The Techdirt Podcast: Greatest Hits!

from the listen-up dept

We’re taking Thanksgiving week off from the podcast, which means our 100th episode is coming next Tuesday — and it includes a special guest and an important announcement, so you won’t want to miss it! But in the mean time, we thought it might be fun to revisit some of our post popular episodes from the past year.

Please listen, subscribe, and share with your friends — and if you enjoy the podcast, please leave a rating and/or a review! You can follow the Techdirt Podcast on Soundcloud, subscribe via iTunes or Google Play, or grab the RSS feed. You can also keep up with all the latest episodes right here on Techdirt.

First up in our greatest hits tour, we head all the way back to last December for one of our most popular episodes, in which we posed and discussed a simple-but-not-so-simple question: how much surveillance is acceptable? Though many people have a knee-jerk response of “none”, even staunch surveillance critics like us recognize that the issue is a little bit more nuanced than that.

After a few weeks off for the holidays, we came back with another extra-popular episode looking at the tech world’s biggest industry show: The CES Post-Mortem. If you want to relive those innocent halcyon days of last January and its fresh crop of new gadgets, give it a listen.

Jump ahead to March, and we’ve got a hit episode with guest Marvin Ammori, a lawyer and civil liberties advocate, and good friend of the Techdirt community. The discussion was focused on net neutrality and, more specifically, the games like “zero rating” that providers play to get around it.

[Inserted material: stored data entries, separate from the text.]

First-principles data

Cs2N3Br (P4/mbm) by PET-OMat-S (machine-learned potential) → C44 4.40 GPa, Poisson's ratio from the Hill-averaged bulk and shear moduli 0.280, speed of sound (longitudinal, polycrystalline) 2.513 km s⁻¹, vt (polycrystal) 1.388 km s⁻¹, Debye characteristic temperature from elastic data 149.7 K
CaRu2S6 (calcium ruthenium sulfide) (P-31m) by MACE-MPA-0 (machine-learned potential) → C44 36.48 GPa, maximum phonon frequency at Γ (simulation cell) 319.7 cm^-1, Poisson's ratio from the Hill-averaged bulk and shear moduli 0.329, speed of sound (longitudinal, polycrystalline) 5.109 km s⁻¹, vt (polycrystal) 2.580 km s⁻¹, Debye characteristic temperature from elastic data 322.1 K
Pd9InSb2 (palladium indium antimonide) (P-3m1) by MACE-MPA-0 (machine-learned potential) → C44 38.63 GPa, Poisson's ratio from the Hill-averaged bulk and shear moduli 0.356, speed of sound (longitudinal, polycrystalline) 4.276 km s⁻¹, vt (polycrystal) 2.020 km s⁻¹, Debye characteristic temperature from elastic data 264.7 K
GaSnO2 (gallium tin oxide) (R-3m) by SevenNet-0 (machine-learned potential) → C44 22.29 GPa, Poisson's ratio from the Hill-averaged bulk and shear moduli 0.334, speed of sound (longitudinal, polycrystalline) 5.006 km s⁻¹, vt (polycrystal) 2.502 km s⁻¹, Debye characteristic temperature from elastic data 347.3 K
intermetallic Be5Ti (P6/mmm) by SevenNet-l3i5 (machine-learned potential) → C44 101.2 GPa, Poisson's ratio from the Hill-averaged bulk and shear moduli 0.204, speed of sound (longitudinal, polycrystalline) 8.743 km s⁻¹, vt (polycrystal) 5.333 km s⁻¹, Debye characteristic temperature from elastic data 834.7 K
intermetallic NbWMo2 (P4/mmm) by PET-OMAD-S (machine-learned potential) → C44 74.96 GPa, Poisson's ratio from the Hill-averaged bulk and shear moduli 0.335, speed of sound (longitudinal, polycrystalline) 5.449 km s⁻¹, vt (polycrystal) 2.713 km s⁻¹, Debye characteristic temperature from elastic data 360.6 K
ScTiN (scandium titanium nitride) (P3m1) by PET-OMAD-S (machine-learned potential) → C44 55.50 GPa, Poisson's ratio from the Hill-averaged bulk and shear moduli 0.248, speed of sound (longitudinal, polycrystalline) 7.305 km s⁻¹, vt (polycrystal) 4.230 km s⁻¹, Debye characteristic temperature from elastic data 584.7 K
La2TeS (R-3m) by SevenNet-l3i5 (machine-learned potential) → C44 42.02 GPa, Poisson's ratio from the Hill-averaged bulk and shear moduli 0.321, speed of sound (longitudinal, polycrystalline) 3.861 km s⁻¹, vt (polycrystal) 1.984 km s⁻¹, Debye characteristic temperature from elastic data 213.7 K
CrAlF6 (chromium aluminum fluoride) (R-3) by DFT (PBEsol) → C44 71.97 GPa, largest local magnetic moment (spin contribution) 2.502 Bohr magnetons, Poisson's ratio from the Hill-averaged bulk and shear moduli 0.040, speed of sound (longitudinal, polycrystalline) 5.497 km s⁻¹, vt (polycrystal) 3.806 km s⁻¹, Debye characteristic temperature from elastic data 547.7 K
Zn2PAt (I-42d) by PET-MAD-S 1.6+D3(BJ) (machine-learned potential) → C44 27.48 GPa, Poisson's ratio from the Hill-averaged bulk and shear moduli 0.308, speed of sound (longitudinal, polycrystalline) 3.480 km s⁻¹, vt (polycrystal) 1.834 km s⁻¹, Debye characteristic temperature from elastic data 205.9 K
Ba2SeF2 (I4/mmm) by PET-MAD-S 1.6+D3(BJ) (machine-learned potential) → C44 17.61 GPa, Poisson's ratio from the Hill-averaged bulk and shear moduli 0.285, speed of sound (longitudinal, polycrystalline) 3.830 km s⁻¹, vt (polycrystal) 2.101 km s⁻¹, Debye characteristic temperature from elastic data 241.3 K
MgZn2Sc2O6 (magnesium zinc scandium oxide) (R3m) by SevenNet-l3i5 (machine-learned potential) → C44 47.70 GPa, Poisson's ratio from the Hill-averaged bulk and shear moduli 0.332, speed of sound (longitudinal, polycrystalline) 7.118 km s⁻¹, vt (polycrystal) 3.571 km s⁻¹, Debye characteristic temperature from elastic data 512.9 K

Next, in April, lots of listeners tuned in for an important and excellent two-part discussion with Justin Peters, author of a book all about the life of Aaron Swartz and his fight for internet freedom. The first part of the discussion focused on the free culture movement and the values that Aaron dedicated his life to:

Then, in part two, the discussion turned to focus on Aaron himself and what he meant to the people that knew him (and plenty that didn’t):

Finally, in August, we featured a long discussion full of the sort of insights and details that we are proud to offer but that you won’t find too often when other media outlets discuss the story: an interview with Ira Rothkin, the lawyer defending Kim Dotcom and Artem Vaulin. Whatever you may think of Dotcom, the discussion sheds critical light on the many injustices that have been perpetrated in the government’s obsessive quest to bring him down at the behest of the entertainment industry.